Lastly, I wanted to prevent the network from making too many changes to higher-level features so I reduced the depth of the default generator & discriminator network. This ensures that the network focuses more on low-level features like color and simple textures.

Results

Below are some results where I try to translate the style of my target dataset (Gustav Klimt paintings) to my source dataset (photos by @by.hokim and @sakaitakahiro_ on Instagram) and vice-versa.

Here are the results for translating the style of these portrait photos to Gustav Klimt paintings

Observations

When translating styles from the portrait photos to Klimt paintings, I noticed a smoothing effect that it has on the final results, in addition to a change in color tone. This is expected as most @sakaitakahiro_ images has a slight green tint and unsurprisingly, the portrait photos are sharper and smoother than the paintings.

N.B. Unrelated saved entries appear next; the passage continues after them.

Relaxed surfaces of Cd3ZnO4 (Pmn21)

Miller indices refer to the conventional cell with roughly a = 7.1 Å, b = 6.2 Å, c = 5.7 Å. A slab's termination, or an adsorbate's site, needn't be the most stable one. Unless it was free, the lattice is the bulk crystal's, which may come from another functional.

A (010) slab (12 Cd, 16 O and 4 Zn atoms), relaxed in r2SCAN:
32
Lattice="5.5697 0 0 0 7.0527 0 0 0 24.5432" pbc="T T F"
O 5.028 1.881 7.234
O 5.028 5.172 7.234
Cd 2.973 1.792 7.546
Cd 2.973 5.261 7.546
Cd 5.565 0 8.117
Zn 5.561 3.526 8.077
O 1.948 3.526 8.23
O 2.176 0 8.417
O 4.924 3.526 10.01
O 4.723 0 10.215
Zn 2.77 0 10.326
Cd 2.734 3.526 10.317
O 2.164 1.63 11.238
Cd 5.518 1.775 11.169
Cd 5.518 5.278 11.169
O 2.164 5.423 11.238
O 4.949 1.897 13.305
O 4.949 5.156 13.305
Cd 2.733 1.752 13.374
Cd 2.733 5.301 13.374
Cd 5.519 0 14.226
Zn 5.555 3.526 14.217
O 1.938 3.526 14.328
O 2.139 0 14.533
O 4.96 3.526 16.126
O 4.733 0 16.313
Cd 2.78 3.526 16.426
Zn 2.776 0 16.466
Cd 0.188 1.735 16.997
Cd 0.188 5.318 16.997
O 2.243 1.645 17.309
O 2.243 5.407 17.309

A (010) slab (12 Cd, 16 O and 4 Zn atoms), relaxed in r2SCAN:
32
Lattice="5.5697 0 0 0 7.0527 0 0 0 24.9491" pbc="T T F"
O 5 3.526 7.212
O 4.746 0 7.438
Cd 2.936 3.526 7.545
Zn 2.953 0 7.848
Cd 5.554 1.771 8.288
Cd 5.554 5.282 8.288
O 2.188 1.667 8.369
O 2.188 5.386 8.369
Cd 2.775 1.769 10.535
O 4.973 1.89 10.471
O 4.973 5.163 10.471
Cd 2.775 5.284 10.535
Cd 5.52 0 11.436
Zn 5.537 3.526 11.402
O 1.934 3.526 11.465
O 2.158 0 11.654
O 4.943 3.526 13.295
Zn 2.752 0 13.547
O 4.718 0 13.485
Cd 2.735 3.526 13.513
Cd 5.56 1.758 14.414
Cd 5.56 5.295 14.414
O 2.188 1.636 14.478
O 2.188 5.416 14.478
O 4.973 1.86 16.58
O 4.973 5.193 16.58
Cd 2.769 1.755 16.661
Cd 2.769 5.297 16.661
Zn 0.168 3.526 17.101
Cd 0.151 0 17.404
O 1.961 3.526 17.511
O 2.215 0 17.737

A (100) slab (12 Cd, 16 O and 4 Zn atoms), relaxed in r2SCAN with the first 16 atoms held:
32
Lattice="5.5697 0 0 0 6.117 0 0 0 26.842" pbc="T T F"
Zn 2.794 1.045 10.716
O 4.761 1.065 10.716
Cd 5.558 5.149 10.716
O 2.201 5.285 10.716
O 2.215 1.975 12.36
Cd 0 2.023 12.496
Cd 2.784 4.094 12.463
O 5 4.142 12.599
O 4.986 0.832 14.243
Cd 2.773 0.968 14.243
Zn 0.009 5.072 14.243
O 1.976 5.052 14.243
O 5 4.142 15.886
Cd 0 2.023 15.989
Cd 2.784 4.094 16.023
O 2.215 1.975 16.126
O 4.954 0.884 7.171
O 1.93 4.988 7.159
Cd 2.871 0.738 7.369
Zn 0.134 5.323 7.506
O 4.948 4.156 8.845
Cd 5.545 2.053 8.896
Cd 2.739 4.051 8.934
O 2.184 1.946 9.067
Zn 2.786 1.05 17.805
O 4.753 1.073 17.787
Cd 5.563 5.166 17.782
O 2.203 5.287 17.787
O 2.205 1.978 19.407
Cd 0.11 2.192 19.376
Cd 2.912 3.973 19.36
O 4.999 4.177 19.631

A (110) slab (18 Cd, 24 O and 6 Zn atoms), relaxed in r2SCAN:
48
Lattice="5.5697 0 0 0 9.3359 0 0 0 27.3948" pbc="T T F"
O 2.208 8.764 7.212
Cd 0.148 8.446 7.437
O 4.994 6.47 7.661
Cd 2.931 6.856 7.753
O 2.2 2.508 8.425
O 4.753 0.645 8.626
Zn 2.771 0.688 8.579
Cd 0.104 2.575 8.556
Zn 0 5.916 9.434
O 1.961 5.955 9.452
Cd 2.773 3.978 9.874
O 4.983 4.1 9.9
O 2.193 9.334 10.415
Cd 5.546 9.278 10.594
O 4.96 7.186 10.846
Cd 2.744 7.289 11.012
Cd 5.548 3.377 11.919
O 2.188 3.462 11.956
Cd 2.746 1.343 12.054
O 4.965 1.273 12.228
Cd 5.537 6.665 12.898
O 2.18 6.53 12.99
Zn 2.768 4.686 13.375
O 4.735 4.713 13.427
O 1.95 0.639 13.968
Zn 5.553 0.666 14.019
O 4.965 8.158 14.404
Cd 2.752 8.023 14.497
O 2.181 4.079 15.167
Cd 5.531 4.009 15.341
O 4.973 1.89 15.439
Cd 2.764 1.975 15.476
Cd 5.529 7.399 16.383
O 2.175 7.502 16.549
Cd 2.762 5.41 16.801
O 4.978 5.353 16.98
O 2.198 1.252 17.495
Cd 5.558 1.374 17.521
O 4.746 8.733 17.943
Zn 2.785 8.772 17.96
Cd 2.889 2.777 18.839
O 1.968 4.707 18.768
Zn 5.556 4.664 18.816
O 4.984 2.844 18.969
Cd 0.146 7.831 19.642
O 2.209 8.218 19.734
Cd 2.933 6.242 19.958
O 4.993 5.923 20.183

A (120) slab (24 Cd, 32 O and 8 Zn atoms), relaxed in r2SCAN:
64
Lattice="5.5697 0 0 0 15.3747 0 0 0 25.0902" pbc="T T F"
O 4.733 13.409 7.154
O 2.178 15.289 7.489
Zn 2.928 13.584 7.558
Cd 0.077 15.248 7.555
O 4.982 3.951 7.927
Cd 2.918 4.292 8.108
O 2.191 6.278 8.23
Cd 0.126 5.904 8.354
O 4.979 10.013 8.443
Cd 5.54 12.065 8.634
Cd 2.895 10.139 8.717
O 2.188 12.187 8.664
Cd 2.769 0.901 9.327
O 4.983 0.966 9.318
Zn 5.554 2.842 9.417
O 1.949 2.905 9.446
Zn 2.781 6.93 9.961
O 4.743 6.894 10.025
O 2.195 8.788 10.243
Cd 5.556 8.919 10.185
O 4.983 12.848 10.704
Cd 2.77 12.987 10.684
Cd 5.538 14.963 10.966
O 2.184 15.057 11.093
O 4.955 3.582 11.172
Cd 2.746 3.637 11.359
O 2.181 5.77 11.472
Cd 5.537 5.643 11.64
O 4.972 9.854 12.107
Cd 2.761 9.72 12.167
Zn 5.546 11.742 12.244
O 1.949 11.737 12.257
Zn 2.761 0.397 12.847
O 4.734 0.402 12.834
Cd 5.546 2.419 12.924
O 2.187 2.286 12.983
Cd 2.752 6.496 13.45
O 4.966 6.37 13.618
Cd 5.53 8.503 13.731
O 2.17 8.557 13.918
O 4.969 12.457 13.997
Cd 2.753 12.551 14.124
Cd 5.555 14.527 14.406
O 2.198 14.666 14.386
O 4.979 3.351 14.847
Cd 2.771 3.221 14.905
O 1.958 5.246 15.065
Zn 5.565 5.21 15.129
O 4.734 9.234 15.644
Zn 2.769 9.298 15.673
O 2.198 11.174 15.773
Cd 5.554 11.239 15.763
Cd 0.11 2.001 16.373
O 4.973 15.327 16.427
Cd 2.755 0.074 16.456
O 2.195 2.126 16.647
Cd 2.911 6.235 16.736
O 4.976 5.862 16.86
Cd 0.133 7.848 16.982
O 2.197 8.189 17.163
Cd 2.862 12.266 17.536
Zn 0.143 13.93 17.532
O 4.963 12.225 17.601
O 1.949 14.105 17.936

When translating styles from Klimt paintings to the portrait photos, I saw that my results varied greatly. I suspect that this might be because the Klimt paintings were of much lower resolution and a lot of them were not portraits. This mismatch in content of the images between the source and target dataset might be the reason why my results were not as pleasing as I had hoped.

Conclusion

Given more time and resources, I'd like to train my model for much longer than just 100 epochs and finetune it more to achieve better results. Additionally, picking datasets whose content are more similar would deliver better images as well. Overall, working on this project was a really fun experience and I learned a lot from it.